Bombay Bicycle Club at Fitzgerald’s
Published: Friday, November 2, 2012
Updated: Friday, November 2, 2012 02:11
Whoever said Austin was the only place in Texas to experience good music was terribly misinformed. Fitzgerald’s, one of the oldest and most widely recognized live music venues in Houston, recently hosted Bombay Bicycle Club as a stop on the band’s American tour. The indie rock band from London performed a show of which even the hippest of hipsters in Austin would approve.
For all the music junkies at Rice University, Fitzgerald’s mainly hosts shows by the obscure bands you claim to have heard and loved first. For the rest of you lay listeners, Fitzgerald’s is a great place to take a break from the top-40 radio standards and delve into a new musical experience.
After a short 15-minute drive from campus, a few other Rice students and I pulled up into a dated neighborhood. At night, under the muted glow of the fluorescent lights of streetlamps and restaurant signs, the neighborhood looked like the setting of a classic American horror movie. An unexpected number of people formed a line comparable only to those at Disney World, awaiting their musical liberation in the borderline-rundown, two-story, white-shingled Fitzgerald’s.
The building itself looked and felt like a revamped old western saloon, with ornate and slightly out-of-place chandeliers hanging from the high ceilings. The concert was on the upper floor in a homey space in front of a small stage. When I imagined an intimate hole-in-the-wall music venue, the image of Fitzgerald’s was pretty close to what came to mind.
Demographically, the audience fit comfortably into the indie music scene stereotype. Looking around, I saw no less than 70 percent of the people in thick-rimmed glasses, plaid shirts, unkempt facial hair or a combination thereof. The room smelled of alcohol, smoke and body odor, but in a cozy, not completely unpleasant, way.
After an hour of waiting in musical limbo, the crowd cheered halfheartedly to see the opener finally arrive onstage. The members of Tiger Waves, a small band with roots in Austin, explained that they were late because their old Dodge Ram’s makeshift cardboard sunroof blew off in their rainy road trip down to Houston. That excuse, coupled with the lead singer’s dingy red HEB polo, placed Tiger Waves in the stereotypical mold of an underground band. As for musicality, the band’s style was laid back and very chill yet somehow exploding with a quiet energy. I, however, spent the duration of the set mesmerized by the drummer, who was very possibly the offspring of Harry Styles and Andrew Garfield.

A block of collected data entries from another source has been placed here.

O 7.419 9.421 15.004
O 5.031 2.395 15.143
O 8.046 1.195 15.156
O 3.074 7.834 15.157
O 1.781 10.108 15.179
O 9.971 9.558 15.276
O 8.908 3.872 15.398
O 0.567 4.62 15.431
O 8.205 6.549 15.365
O -0.082 1.527 15.483
O 3.423 4.508 15.491
Hf 2.041 5.98 15.588
O 0.322 7.177 15.819
Hf 9.751 5.495 16.419
Hf 6.237 6.244 16.388
Hf 3.813 9.399 16.432
Hf 9.041 2.276 16.65
Hf 3.541 2.607 16.609
Hf 0.421 10.602 16.639
O 6.191 -0.052 16.721
Hf 8.006 9.608 16.942
O 3.317 0.654 17.078
O 4.827 7.735 17.109
O 9.336 0.39 17.384
O 7.363 2.414 17.663
O 10.204 3.624 17.699
O 7.694 5.273 17.683
O 2.123 6.355 17.667
O 2.005 9.275 17.701
O 5.015 5.195 17.808
O 7.279 7.868 17.863
O 4.944 2.517 18.037
O 2.372 3.582 17.994
O 10.149 9.089 17.979
O 1.03 1.077 18.11
O 10.07 6.394 18.279
Hf 0.818 7.725 18.504
O 4.505 9.852 18.479
Hf 5.952 0.824 18.666
Hf 6.4 3.859 18.676
O 7.569 10.412 18.847
Hf 3.298 5.219 18.945
Hf 2.687 0.087 19.045
Hf 0.692 2.866 19.12
Hf 5.395 8.076 19.059
Hf 8.33 6.513 19.408
Hf 9.532 10.37 19.588
O 9.742 1.59 19.769
O 3.811 7.035 19.938
O 6.827 2.115 20.069
O 6.397 6.614 20.094
O 0.714 10.04 20.103
O 4.443 0.988 20.18
O 4.706 4.211 20.231
O 7.648 4.533 20.214
O 8.659 8.479 20.192
O 1.965 1.626 20.413
O 2.078 4.351 20.41
O 1.165 7.075 20.379
O 10.356 3.805 20.555
O 5.964 9.323 20.612
O 3.062 9.634 20.757
Hf 8.54 2.794 20.855
O 9.377 6.248 21.197
Hf 3.435 2.848 21.487
Hf 0.453 5.35 21.504
Hf 5.746 5.369 21.683
Hf 1.514 -0.018 21.832
Hf 2.788 7.636 21.765
Hf 7.663 9.064 21.845
Hf 4.724 10.433 21.804
O 9.069 10.621 21.783
O 3.303 0.956 22.548
O 6.658 7.237 22.648
O 4.973 3.505 22.702
O 4.168 6.169 22.665
O 8.424 2.367 22.769
O 1.718 6.235 22.828
O 4.274 8.666 22.779
O 1.714 9.114 22.92
O 0.544 1.208 23.046
O 2.218 3.543 22.951
O 7.096 4.775 23.004
O 6.443 10.379 22.954
O 10.082 4.802 23.117
Hf 8.552 6.195 23.064
O 8.999 8.203 23.105
Hf 9.438 0.991 23.589
Hf 2.956 5.234 24.308
Hf 5.174 7.556 24.302
Hf 5.935 3.593 24.604
Hf 1.724 2.385 24.67
O 5.127 5.555 24.988
O 3.085 7.256 24.988
Hf 2.325 9.275 24.969
O 8.567 10.519 24.954
O 6.114 1.615 25.071
O 10.352 2.301 25.057
O 3.612 3.307 25.098
Hf 9.844 4.315 25.107
O 9.253 6.387 25.055
O 6.942 8.281 25.119
Hf 9.209 8.473 25.12
O 4.546 9.541 25.127
Hf 6.397 10.448 25.067
O 2.13 0.504 25.164
O 7.859 3.891 25.241
O 1.195 4.561 25.153
O 0.34 8.932 25.216
N 1.606 2.637 27.069
N 5.728 3.559 27.064
N 2.432 9.296 27.135
Ti 3.677 3.092 27.21
N 9.901 4.334 27.21
N 3.242 5.182 27.174
N 4.919 7.655 27.199
N 6.566 10.209 27.181

A periodic cell (Hf53N65O105Ti65), relaxed in r2SCAN:
288
Lattice="10.79 0 0 0 10.79 0 -0.3902 -0.1193 27.2244" pbc="T T T"
Ti 5.693 5.737 0.031
N 7.768 6.159 0.049
N 1.138 6.948 0.034
N 9.419 8.655 0.002
N 0.315 0.321 0.061
Ti 2.393 0.726 0.054
N 4.471 1.168 0.052
Ti 6.527 1.682 0.076
N 8.618 1.998 0.064
Ti 10.681 2.317 0.093
Ti 8.157 4.074 0.066
Ti 1.607 4.937 0.057
Ti 9.839 6.562 0.086
Ti 3.231 7.351 0.053
Ti 7.317 8.152 0.071
Ti 0.738 9.046 0.105
Ti 4.867 9.891 0.084
Ti 9.065 10.782 0.119
N 2.391 0.743 2.137
Ti 4.467 1.16 2.128
N 6.533 1.584 2.145
N 10.691 2.4 2.132
Ti 1.988 2.805 2.101
N 4.047 3.239 2.089
Ti 6.115 3.642 2.091
N 8.19 4.07 2.13
Ti 10.279 4.483 2.087
N 1.563 4.886 2.11
Ti 3.618 5.315 2.077
N 5.699 5.726 2.091
Ti 7.77 6.149 2.138
N 9.852 6.554 2.141
Ti 1.142 6.956 2.147
N 3.22 7.381 2.112
Ti 5.304 7.806 2.133
N 7.362 8.222 2.129
Ti 9.437 8.623 2.083
Ti 2.805 9.458 2.057
N 4.872 9.879 2.146
Ti 6.936 10.313 2.07
Ti 0.313 0.337 2.16
Ti 8.611 1.993 2.151
N 0.73 9.043 2.16
N 9.028 10.714 2.161
Ti 10.684 2.399 4.231
N 1.97 2.816 4.226
Ti 4.04 3.238 4.202
N 6.115 3.649 4.211
Ti 8.193 4.06 4.226
N 10.273 4.478 4.221
Ti 1.569 4.888 4.205
N 3.627 5.305 4.223
Ti 5.689 5.724 4.212
N 7.782 6.141 4.232
N 1.142 6.968 4.227
Ti 3.213 7.395 4.22
N 5.295 7.801 4.218
Ti 7.375 8.236 4.248
Ti 0.725 9.057 4.248
N 2.805 9.462 4.243
Ti 4.877 9.872 4.242
N 0.313 0.33 4.276
Ti 2.391 0.731 4.26
N 4.457 1.162 4.258
Ti 6.538 1.56 4.262
N 8.61 1.987 4.253
Ti 9.86 6.56 4.253
N 9.444 8.632 4.251
N 6.95 10.29 4.257
Ti 9.023 10.7 4.287
Ti 1.952 2.815 6.349
N 4.037 3.229 6.327
Ti 6.112 3.635 6.32
N 8.194 4.054 6.32
Ti 10.285 4.477 6.334
N 5.705 5.719 6.293
Ti 7.786 6.131 6.343
N 9.862 6.547 6.345
Ti 1.125 6.97 6.303
N 3.219 7.382 6.312
Ti 5.314 7.807 6.304
N 7.381 8.213 6.336
Ti 0.31 0.343 6.395
N 2.376 0.759 6.365
Ti 4.448 1.18 6.411
N 6.536 1.567 6.355
Ti 8.603 1.992 6.363
N 10.678 2.404 6.381
N 1.552 4.891 6.357
Ti 3.636 5.278 6.385
Ti 9.46 8.621 6.401
N 0.727 9.051 6.352
Ti 2.8 9.476 6.429
N 4.878 9.878 6.356
Ti 6.951 10.277 6.436
N 9.026 10.702 6.394
Ti 5.684 5.731 8.343
Ti 3.223 7.355 8.295
Ti 2.325 0.802 8.419
Ti 6.551 1.59 8.4
Ti 4.034 3.278 8.4
N 6.11 3.637 8.388
Ti 8.191 3.991 8.366
N 10.269 4.478 8.434
N 7.795 6.118 8.437
Ti 9.957 6.516 8.409
N 1.158 6.977 8.416
N 5.3 7.792 8.409
Ti 7.37 8.218 8.378
Ti 0.714 8.999 8.399
Ti 4.929 9.798 8.407
Ti 9.035 10.722 8.447
N 8.578 1.972 8.534
Ti 10.653 2.473 8.498
N 1.946 2.834 8.463
Ti 1.508 4.89 8.477
N 3.614 5.326 8.511
N 2.821 9.441 8.526
N 0.311 0.354 8.623
N 4.444 1.166 8.577
N 9.479 8.617 8.6
N 6.96 10.251 8.688
O 5.699 5.757 10.439
O 10.359 2.312 10.546
O 8.164 4.071 10.451
Hf 7.652 6 10.532
O 7.594 8.158 10.518
O 0.746 9.203 10.52
O 6.548 1.382 10.604
O 1.63 5.174 10.598
O 9.836 6.487 10.562
Hf 2.836 9.266 10.611
O 2.451 0.569 10.672
Hf 4.438 1.399 10.702
O 4.022 3.314 10.686
Hf 3.736 5.305 10.656
O 4.846 10.01 10.76
O 8.995 10.665 10.765
Hf 6.903 10.037 11.012
Hf 0.321 0.588 11.11
O 3.351 7.362 11.053
Hf 9.703 8.478 11.124
Hf 8.32 2.31 11.258
Hf 0.473 5.565 12.149
O 7.847 6.04 12.552
O 10.415 7.395 12.743
O 8.302 8.981 12.724
O 1.23 1.394 12.767
O 4.196 1.552 12.843
O 4.077 5.368 12.789
O 2.561 9.2 12.807
O -0.11 9.94 12.766
O 6.972 0.221 12.935
O 9.525 1.651 12.884
O 7.205 3.05 12.858
O 9.927 4.304 12.973
O 5.61 8.058 12.981
O 1.76 3.97 13.055
Hf 3.772 7.415 13.129
Hf 3.656 3.543 13.609
O 1.741 6.609 13.586
Hf 2.679 0.352 13.69
Hf 8.988 10.71 13.718
Hf 7.333 7.552 13.75
Hf 7.907 4.536 13.875
Hf 0.3 2.826 13.986
Hf 0.653 8.441 14.121
Hf 5.944 0.856 14.587
O 6.328 5.682 14.741
O 4.378 10.384 14.661
O 2.425 2.107 14.847
O 5.074 2.553 15.103
O 8.715 6.309 15.13
O 3.373 7.717 15.146
O 9.806 9.461 15.23
O 1.723 10.018 15.152
O 7.902 0.644 15.335
O 8.973 3.629 15.338
O -0.201 1.352 15.406
O 3.437 4.471 15.42
O 0.642 4.605 15.442
O 7.006 8.348 15.544
Hf 2.151 6.014 15.607
O 0.527 7.276 15.963
Hf 9.84 5.354 16.434
Hf 3.954 9.446 16.471
Hf 3.525 2.635 16.579
Hf 6.441 6.494 16.566
O 5.95 10.633 16.59
Hf 9.077 2.152 16.707
Hf 0.398 10.454 16.661
Hf 7.818 9.721 16.836
O 3.441 0.675 17.133
O 4.94 7.807 17.189
O 9.356 0.277 17.431
O 7.298 2.378 17.497
O 7.78 5.26 17.569
O 10.196 3.495 17.689
O 2.315 6.324 17.657
O 2.087 9.261 17.688
O 5.163 5.292 17.797
O 1.067 1.034 18.006
O 4.927 2.626 18.021
O 2.378 3.598 17.974
O 7.364 7.819 18.027
O 10.271 9.024 18.016
O 10.159 6.296 18.278
Hf 0.916 7.628 18.413
Hf 5.844 0.862 18.602
Hf 6.487 3.866 18.63
O 4.526 9.834 18.554
O 7.451 10.39 18.725
Hf 3.423 5.191 18.97
Hf 2.689 0.051 19.051
Hf 0.748 2.802 19.115
Hf 5.486 8.077 19.173
Hf 8.435 6.513 19.426
Hf 9.531 10.301 19.549
O 9.747 1.548 19.681
O 6.864 2.118 19.954
O 7.878 4.484 20.033
O 3.92 6.99 20.003
O 0.697 10.107 20.121
O 4.465 1.004 20.18
O 4.828 4.216 20.224
O 6.509 6.555 20.158
O 8.666 8.507 20.23
O 1.253 7.035 20.323
O 1.986 1.618 20.376
O 2.191 4.342 20.424
O 10.463 3.714 20.582
O 5.998 9.326 20.674
Hf 8.588 2.751 20.801
O 3.058 9.639 20.764
O 9.478 6.255 21.192
Hf 3.453 2.87 21.52
Hf 0.516 5.298 21.528
Hf 5.707 5.429 21.736
Hf 1.507 -0.001 21.847
Hf 2.774 7.652 21.783
Hf 4.725 10.445 21.83
O 9.055 10.663 21.768
Hf 7.689 9.11 21.905
O 3.302 0.983 22.538
O 8.421 2.384 22.729
O 4.946 3.554 22.73
O 4.135 6.202 22.711
O 6.647 7.26 22.703
O 1.701 6.265 22.848
O 4.271 8.688 22.787
O 2.187 3.57 22.945
O 7.138 4.779 22.904
O 1.706 9.128 22.92
O 0.531 1.234 23.036
Hf 8.58 6.194 23.039
O 6.436 10.42 22.97
O 10.095 4.79 23.112
O 9.026 8.205 23.1
Hf 9.428 1.034 23.598
Hf 5.171 7.584 24.334
Hf 2.947 5.263 24.354
Hf 5.917 3.6 24.649
Hf 1.709 2.41 24.69
O 8.562 10.532 24.936
O 5.135 5.579 24.989
O 9.242 6.398 25.039
O 3.073 7.28 25.005
Hf 2.314 9.297 24.991
O 6.101 1.63 25.072
O 10.335 2.319 25.057
O 3.595 3.325 25.097
Hf 9.83 4.337 25.115
O 6.944 8.313 25.13
Hf 9.202 8.484 25.127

When Bombay Bicycle Club walked on stage, the members were met with a resonating cheer. A much more clean-cut and charismatic group than the opening act, the band’s presence demanded attention. As a fan only familiar with the band’s better-known songs, I did not know exactly what to expect, but from the moment it started playing, I knew it would be a good show.
The set list was well constructed, shifting back and forth between styles, tempos and popularity of songs. The simple layering of light bass, guitar, drum and vocal lines in a mellow groove, so often associated with popular Bombay Bicycle Club songs such as “Shuffle” and “Always Like This,” begged for subtle head-bobbing and toe-tapping. These songs were masterfully interjected by the heavier, raucous style of the band’s lesser-known songs. Lead singer Jack Steadman connected with the crowd but seemed to serenade an internalized audience, smiling slightly through each song as he kept his eyes either closed or fixed on a spot above the audience’s heads.
Time seemed to stop yet pass quickly, and before long, through the roaring applause after the encore, Steadman was telling us the band members would be around after the concert if anyone wanted to meet them. We capitalized on the opportunity and pushed our way to the front of the meet-and-greet line. The band members were exactly what they seemed like on stage: genuine, laid-back and charismatic. After signing our ticket stubs, they gladly posed, throwing up the Rice University owl hand sign with us for a picture.
The Bombay Bicycle Club’s concert epitomized the vibe of Fitzgerald’s. Fitzgerald’s is not a venue where you sing your lungs out to every word of every song. Rather, it is a venue where, whether you know the band or not, you sway with the crowd members and nod in appreciation of the hole-in-the-wall venue you just found in this world of Toyota Centers and Houses of Blues.